Web Scraping with JDK 8 ScriptEngine (Nashorn) and Scala

Web scraping is the process of extracting entities from web pages. This entities can either be news articles, blog posts, products, or any other information displayed on the web. Web pages consist of HTML (a XML like structure) and therefor present information in a structured form, in a DOM (Document Object Model), which can be extracted. The structure is usually not very strict or complaint to other web pages and object to change as the web page evolves. Using scripts over compiled programming languages has therefor a lot of advantages. On the other hand compiled languages have often a speed advantage as well as a broad foundation of fundamental libraries. The DOM reference implementation of the W3C is written in Java for example.

Java’s approach of opening up the JVM (Java Virtual Machine) for other (dynamically typed) languages is a great way to combine the benefits of both, a compiled and scripted language. With JDK 8 compiling dynamic languages to the JVM has become simpler with potentially improved implementations of compilers and runtime systems through the invokedynamic instruction. I found that this presentation currently explains best what invokedynamic is and how it works in general.

The language of the web is without doubt JavaScript. Fortunately the JDK 8 comes with a JavaScript implementation, which is called Nashorn and makes use of JSR 292 and invokedynamic. If you download the jdk you can simply get started with the jjs (JavaJavaScript) bin which is a REPL for Nashorn. To learn more about Nashorn you can read here, here, and here. In this post I would like to demonstrate how to use it for web scraping.

For this demonstration we’ll extract products from the BestBuy web page. The heavy lifting will actually be performed by Jsoup a Java HTML Parser. Jsoup has no third party dependencies and we’ll use it to fetch and parse the HTML. Since Nashorn is part of the JDK and Jsoup has not third party dependencies we can keep our whole approach very light weighted.

Nashorn and JavaJavaScript

To extract laptops from BestBuy we will use a JavaScript extractor script.

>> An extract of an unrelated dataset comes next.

[-10.05, 2.07, 19.39], [-10.05, 4.61, 20.47], [0.0, 1.1, 21.12], [0.0, 3.63, 22.21], [0.0, 6.25, 23.67], [-10.05, 2.73, 24.14], [-10.05, 5.16, 25.16], [0.0, 1.35, 26.42], [0.0, 3.79, 27.44], [-10.05, 0.26, 27.92], [-10.05, 2.88, 29.37], [-10.13, 5.34, 30.57], [0.06, 1.65, 30.97], [-0.39, 3.58, 32.68], [-2.32, 2.1, 33.65], [-9.06, 4.6, 35.78], [-11.44, 0.3, 35.49], [-6.72, 5.8, 47.15], [-10.07, 0.92, 47.18], [-8.23, 0.31, 45.31], [-8.57, 6.42, 45.31], [-6.72, 5.81, 43.32], [-10.07, 0.92, 43.35], [-8.24, 0.32, 41.43], [-8.57, 6.41, 41.43], [-6.72, 5.8, 39.43], [-10.08, 0.92, 39.48], [-8.22, 0.3, 37.51], [-8.6, 6.47, 37.54], [-7.73, 2.14, 47.15], [-9.07, 4.59, 47.18], [-7.22, 3.97, 45.31], [-9.57, 2.75, 45.31], [-7.73, 2.14, 43.32], [-9.07, 4.58, 43.35], [-7.23, 3.97, 41.43], [-9.57, 2.75, 41.43], [-7.74, 2.14, 39.39], [-9.07, 4.57, 39.46], [-7.22, 3.99, 37.57], [-9.55, 2.72, 37.52], [1.66, 7.03, 47.15], [-1.69, 2.14, 47.18], [0.15, 1.53, 45.31], [-2.2, 0.31, 45.31], [1.66, 7.03, 43.32], [-1.69, 2.14, 43.35], [0.15, 1.52, 41.43], [-2.2, 0.32, 41.44], [1.66, 7.02, 39.41], [-1.68, 2.14, 39.51], [0.15, 1.51, 37.54], [-2.21, 0.3, 37.59], [0.65, 3.36, 47.15], [-0.69, 5.81, 47.18], [1.15, 5.19, 45.31], [-1.19, 3.97, 45.31], [0.65, 3.36, 43.32], [-0.69, 5.8, 43.35], [1.16, 5.19, 41.44], [-1.19, 3.97, 41.44], [0.66, 3.38, 39.44], [-0.68, 5.8, 39.53], [1.15, 5.18, 37.57], [-1.19, 4.01, 37.61], [-4.04, 0.92, 47.15], [-5.38, 3.36, 47.18], [-3.54, 2.75, 45.31], [-5.89, 1.53, 45.31], [-4.04, 0.92, 43.32], [-5.38, 3.36, 43.35], [-3.54, 2.75, 41.44], [-5.89, 1.53, 41.43], [-4.04, 0.92, 39.44], [-5.4, 3.37, 39.52], [-3.56, 2.77, 37.62], [-5.87, 1.54, 37.58], [-3.04, 4.58, 47.15], [-4.38, 7.03, 47.18], [-2.53, 6.41, 45.31], [-4.88, 5.19, 45.31], [-3.04, 4.58, 43.32], [-4.37, 7.03, 43.35], [-2.54, 6.42, 41.44], [-4.89, 5.2, 41.43], [-3.04, 4.58, 39.45], [-4.4, 7.04, 39.49], [-2.51, 6.4, 37.61], [-4.87, 5.17, 37.59]], "largest_force_eV_per_A": 0.027}, "notes_on_the_results": {"warnings": ["The Fermi level has reached r²SCAN's own conduction band, whose carriers hold it back, so the barriers are less sure. The edges are read just behind the relaxed atoms.", "A negative barrier's size isn't reliable, since the edges were corrected after the charge had settled, and the k-mesh misses the band's extremum. It means that there is little or no barrier, and that the other is about the gap.", "The joined cell has rearranged, moving an atom of As in As₂Te₃ by 4.3 Å, and another search could end elsewhere.", "The crystals have begun to react or mix, and the values include that. These atoms have lost at least half of their shortest bonds to their own crystal, and are bonded to the other: 3 Te of As₂Te₃ (from As to Rh) and 1 As of As₂Te₃ (from Te to Rh)."]}, "run_times": ["structure search with the learned potential PET-MAD and D3 (162 atoms): 501 s on 16 vCPUs (AMD EPYC).", "r²SCAN+rVV10 potentials and edges of a bulk crystal in our DFT code (10 atoms): 6 s on 16 vCPUs (AMD EPYC).", "HSE06 band edges of a bulk crystal in our DFT code (10 atoms): 19 s on 16 vCPUs (AMD EPYC).", "r²SCAN+rVV10 relaxation of a slab in our DFT code, 5 runs (72 to 162 atoms): 57 to 751 s each on 16 vCPUs (AMD EPYC, Intel Xeon).", "r²SCAN+rVV10 single point of a slab in our DFT code, 2 runs (162 atoms): 347 to 423 s each on 60 vCPUs (Intel Xeon).", "r²SCAN+rVV10 single point of a slab in our DFT code, 3 runs (72 to 90 atoms): 53 to 132 s each on 16 vCPUs (AMD EPYC, Intel Xeon)."]}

Later the model class and the interface for the extractor will be defined in Scala and Java.  By doing this we can perfectly describe and test how a extractor should work and what it’s supposed to return while still using a dynamic language for extraction.

To get started with Scala, Jsoup and Nashorn we can use Scala’s REPL. We just include Jsoup into the class path and write a first JavaScript to get our self acquainted to the way it all works.

%> scala -classpath jsoup-1.7.3.jar
scala> import javax.script.{Invocable, ScriptEngine, ScriptEngineManager}
import javax.script.{Invocable, ScriptEngine, ScriptEngineManager}

scala> val manager: ScriptEngineManager = new ScriptEngineManager
manager: javax.script.ScriptEngineManager = javax.script.ScriptEngineManager@1936f0f5

scala> val engine: ScriptEngine = manager.getEngineByName("nashorn")
engine: javax.script.ScriptEngine = jdk.nashorn.api.scripting.NashornScriptEngine@4ec4f3a0

scala> engine.eval("function hello(){print('Hello');} hello();")
Hello
res0: Object = null

Here we simply launch the scala interpreter and write our first JavaScript. As mentioned earlier we are going to use Jsoup to fetch and parse the HTML from BestBuy‘s web page. This will give us an HTML Document object which we can use to extract elements by using CSS’s selectors for example. The Document object can be injected into our JavaScript and used by converting our engine into a javax.script.Invocable:

scala> import org.jsoup.nodes.Document
import org.jsoup.nodes.Document

scala> import org.jsoup.Jsoup
import org.jsoup.Jsoup

scala> val doc: Document = Jsoup.connect("http://www.bestbuy.com/site/laptop-computers/pc-laptops/pcmcat247400050000.c?id=pcmcat247400050000").get
doc: org.jsoup.nodes.Document =
<!DOCTYPE html>
....

scala> engine.eval("function extractTitle(doc){ print(doc.select('head title').first().html()); }")
res1: Object = function extractTitle(doc){ print(doc.select('head title').first().html()); }

scala> val in: Invocable = engine.asInstanceOf[Invocable];
in: javax.script.Invocable = jdk.nashorn.api.scripting.NashornScriptEngine@3ad83a66

scala> in.invokeFunction("extractTitle", doc);
PC Laptops - Best Buy
res3: Object = null

We now have created our first extracting script to be used with Jsoup and Scala. This was a very simple and rapid approach with little dependencies needed. To make this all a little bit more robust an useful we are going to introduce a interface for the extractor and a model class to make the extraction more accountable and well defined.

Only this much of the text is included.